A recommendation by the Commission on Taxation that professional sports people, but not artists, writers and singers, should be allowed to qualify for tax relief has been criticised by author Patrick McCabe.
The commission concluded last week that there was a case for the retention of the relief for sports people who it described as "positive role models which younger people may seek to emulate". However, it recommended that the tax exemption for artists should be scrapped because it was unfair.
"If professional sports people should be allowed to qualify for tax relief because they encourage positive role models, the implication is that the arts do the opposite," McCabe said. "From William Butler Yeats to Séamus Heaney, there is plenty of evidence there are towering role models in the arts. I take exception to the implication that artists are not good role models. They are very hard working people, courageous people and they don't make much money most of the time."
McCabe, whose novels The Butcher Boy and Breakfast on Pluto were both shortlisted for the Booker Prize for Fiction, also objects to the report's recommendation that the artist exemption had a deadweight effect, as those who benefited from it would have been involved in artistic activity anyway.
"I have nothing but the highest of respect for sports people and I object to any attempt to divide the arts and sports. They ought to have parity in any society. Anybody reading this statement with any kind of application will see that there is almost a casual disdain for artists," said McCabe.
A teacher before he moved into writing full-time, McCabe says he fears that this official attitude, which favours sport over the arts, could have an impact on children in our educational system.

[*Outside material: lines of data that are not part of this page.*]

Simulation summary

| compound | space group | system | functional | remark | result | lab value |
|---|---|---|---|---|---|---|
| RuCoGa2 | P4/mmm | at 6 GPa | PBE | - | volume 12.7 Å³ per atom | - |
| ordered Mg0.5Zn0.5O | Imma, #74 | - | PBEsol | doubtful: it includes the strain energy of another functional's geometry | energy relative to the R-3m order -2.554 meV/atom | - |
| ordered ZnS0.5Se0.5 | Pmn21, #31 | under biaxial strain of +0.8% in the (010) plane | PET-OMAD-S (machine-learned potential) | - | volume 20.9 Å³ per atom | - |
| ordered Hf0.25Zr0.75O2 | P-4m2, #115 | under biaxial strain of -1.6% in the (001) plane | PBEsol | - | energy relative to the unstrained cell 10.78 meV/atom; mean in-plane stress, positive in tension -9.718 GPa | - |
| LiCH3O3 | Pna21, #33 | at 2 GPa | r2SCAN+D3(BJ) | doubtful | lattice constant a 9.787 Å; lattice constant b 5.902 Å | LiCH3O3 (Pna21): a = 9.986, b = 6.488, c = 4.852 Å (single crystal, 290 K, single-crystal X-ray diffraction, on the paper's own axes) |
| FeRu | P4/mmm, #123 | +0.5% strain applied along the [100] axis | r2SCAN+rVV10 | doubtful | density of states within about 0.2 eV of the Fermi level 1.292 states/eV per atom; mean Fermi velocity 4.564 10⁵ m/s; energy relative to the unstrained cell 0.424 meV/atom; uniaxial stress, positive in tension 2.410 GPa | - |
| Mn3WP2As2 | Pm, #6 | under biaxial strain of +1.2% in the (001) plane | PET-OMat-S (machine-learned potential) | - | volume 14.2 Å³ per atom | - |
| CdInAlTe4 | - | two-dimensional (2D) nanosheet | TPSS | - | hole mass (harmonic mean over directions) 0.454 m_e | - |
| tungsten diselenide | - | two-dimensional (2D) nanosheet, in-plane ε_xx = ε_yy = +0.5% | r2SCAN+rVV10 | - | electron affinity 3.74 eV | - |
| B2 TaRu | Pm-3m, #221 | - | PBE | - | volume 16.0 Å³ per atom | volume 16.19 Å³/atom (diffraction) |
| berndtite (tin disulfide) | P-3m1, #164 | - | PBE+D3(BJ) | - | volume 22.6 Å³ per atom | - |
| InAlO3 | Cm | -3% biaxial strain in the (001) plane, other dimensions held | MACE-MPA-0 (machine-learned potential) | - | energy relative to the unstrained cell 16.11 meV/atom; mean in-plane stress, positive in tension -7.399 GPa | - |
| cubic cadmium telluride | - | -1.5% strain applied along the [111] axis | HSE06@PBE | - | computed band gap 1.22 eV | unstrained CdTe (zinc blende, F-43m): band gap 1.5 eV |
| AuCuSn2 | P-3m1, #164 | -2.4% strain applied along the [0001] axis | RPBE | - | density of states within about 0.2 eV of the Fermi level 0.310 states/eV per atom; mean Fermi velocity 11.57 10⁵ m/s | - |
| Fe7Co | Immm, #71 | under biaxial strain of -0.5% in the (001) plane | MACE-MPA-0 (machine-learned potential) | - | energy relative to the unstrained cell 0.784 meV/atom; mean in-plane stress, positive in tension -2.133 GPa | - |
| Ti6NbN7 | R-3m | -1.5% uniaxial strain along [0001] | PET-MAD-S 1.6 (machine-learned potential) | - | energy relative to the unstrained cell 1.815 meV/atom; uniaxial stress, positive in tension -4.065 GPa | - |
| ordered Ge0.75Si0.25O2 | C2/m, #12 | -1% strain applied along the [001] axis | HSE06@PBE | - | computed band gap 4.33 eV | - |
| ordered Ga1.5Al0.5O3 | Cm, #8 | -1% strain applied along the [001] axis | PBEsol | - | energy relative to the unstrained cell 0.794 meV/atom; uniaxial stress, positive in tension -2.323 GPa | - |
| Bi2Te3-type indium(III) telluride | R-3m, #166 | - | PBE+D3(BJ) | - | lattice constant a 4.286 Å; lattice constant c 28.27 Å; density 6.785 g/cm³; mean distance to the nearest neighbour 2.951 Å; shortest distance from Te to its first shell of neighbours 2.907 Å; longest distance from Te to its first shell of neighbours 3.130 Å | a = 4.27, c = 29.65 Å (tetradymite type, high-pressure phase); In2Te3 (F-43m): density 5.8 g/cm³ |
| ordered Nb0.5Ta0.5N | P-6m2, #187 | 25% unlike-species pairs, P-6m2 ordering | r²SCAN | - | volume 10.8 Å³ per atom | - |
| GeY3SbS7 | P3m1, #156 | - | HSE06 | - | computed smallest direct gap 1.751 eV | - |
| BaMn7O12 | Im-3, #204 | - | r²SCAN | - | net magnetic moment 1.35 μB per atom | - |
| magnesium oxide | P42/mnm, #136 | - | PBEsol | - | volume 12.4 Å³ per atom | MgO (Fm-3m): volume 9.35 Å³/atom (300 K, diffraction) |
| CePdSn | F-43m, #216 | - | MACE-MPA-0 (machine-learned potential) | without LO-TO splitting | highest zone-center phonon frequency 132 cm⁻¹ | - |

"I taught for 20 years and in every class of 20 or 30 children, you always get three or four of a sensitive artistic bent. So what are they to do? Stand in the corner and feel shamed again? The point is that if Ireland is proud of its heritage, it will have to accept that artists are role models every bit as much as sports people. I make my living like any ordinary footballer. The important thing is that it's a labour just like anyone else's. It may not be better but it certainly isn't more invalid."